Charlie Hebdo Vows to Publish a Million Copies Next Week
Weekly newspaper will print less than a week after deadly attack.
-- The surviving editors and staff at satirical newspaper Charlie Hebdo have vowed not to let the deadly attack on their Paris office stop them from publishing a new issue next week, increasing its production to 1 million copies from the usual 50,000 a week.
Patrick Pelloux, a contributor to the magazine and an emergency room doctor, said in an interview on i-Tele that the magazine would come out next week.
"I have come here to tell you that the newspaper will continue because they have not won and Charb, Cabu, Wolinski, Bernard Maris, Honore, Elsa, Tignous, Mustapha and the guard who was killed and was tasked with protecting us have not died in vain," said Pelloux, according to The Associated Press, referencing those who were killed.
Of the 12 people killed by gunman Wednesday, nine were Charlie Hebdo staff or contributors.

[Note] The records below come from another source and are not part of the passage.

Measured properties

MgTa2O6 (P42/mnm, powder) by measurement -> bulk modulus 205.8 GPa
UB4 (P4/mbm, polycrystal) by measurement -> bulk modulus 194.2 GPa
AsS (P21/c) by measurement -> bulk modulus 8.1 GPa
YbS (Fm-3m, powder) by measurement -> bulk modulus 72 GPa
Zr3N4 (I-43d, give or take 20, corrected for porosity, by picosecond laser ultrasonics, on a porous, oxygen-bearing polycrystal) by measurement -> bulk modulus 217 GPa
Si(NiO2)2 (Pnma) by measurement -> bulk modulus 164.5 GPa
Fe2TiO4 (Fd-3m, powder, spinel (low-pressure phase), 300 K) by measurement -> bulk modulus 144 GPa
Mg(OH)2 (P-3m1, brucite (CdI2-type, trigonal), 300 K) by measurement -> bulk modulus 36.7 GPa
Sb2Te3 (R-3m, powder, rhombohedral (phase I)) by measurement -> bulk modulus 40.6 GPa
Cr2O3 (R-3c, powder) by measurement -> bulk modulus 231 GPa
HoVO4 (I41/amd, powder) by measurement -> bulk modulus 143 GPa
Rh (Fm-3m, powder, 295 K) by measurement -> bulk modulus 251 GPa
CrN (Pnma, powder, 295 K) by measurement -> bulk modulus 262 GPa
KZnF3 (Pm-3m) by measurement -> bulk modulus 77.6 GPa
Sm2Sn2O7 (Fd-3m, powder) by measurement -> bulk modulus 193.8 GPa
Nb (Im-3m, bcc) by measurement -> bulk modulus 169 GPa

The remaining team members are being helped by staff at fellow media outlets and magazines, including the editors of fellow satirical magazine Sine Monthly, which offered to provide content and resources.
"The designers, proofreaders, editors, have responded without hesitation, 'present,'" they said in a translated statement.
Multiple radio, television and newspaper companies met at the French Culture Ministry to discuss helping to publish Charlie Hebdo, according to the Agence-France Presse.
“We have a mission,” Culture Minister Fleur Pellerin said after the meeting, according to the Toronto Star. “We have to organize ourselves so the next edition of Charlie Hebdo comes out.”
An attorney for the magazine said next week's publication will far exceed its normal size with 1 million copies printed. The magazine usually produces 50,000 copies of an issue and has a readership of about 30,000 weekly readers.
The magazine will only be eight pages long, according to the AFP.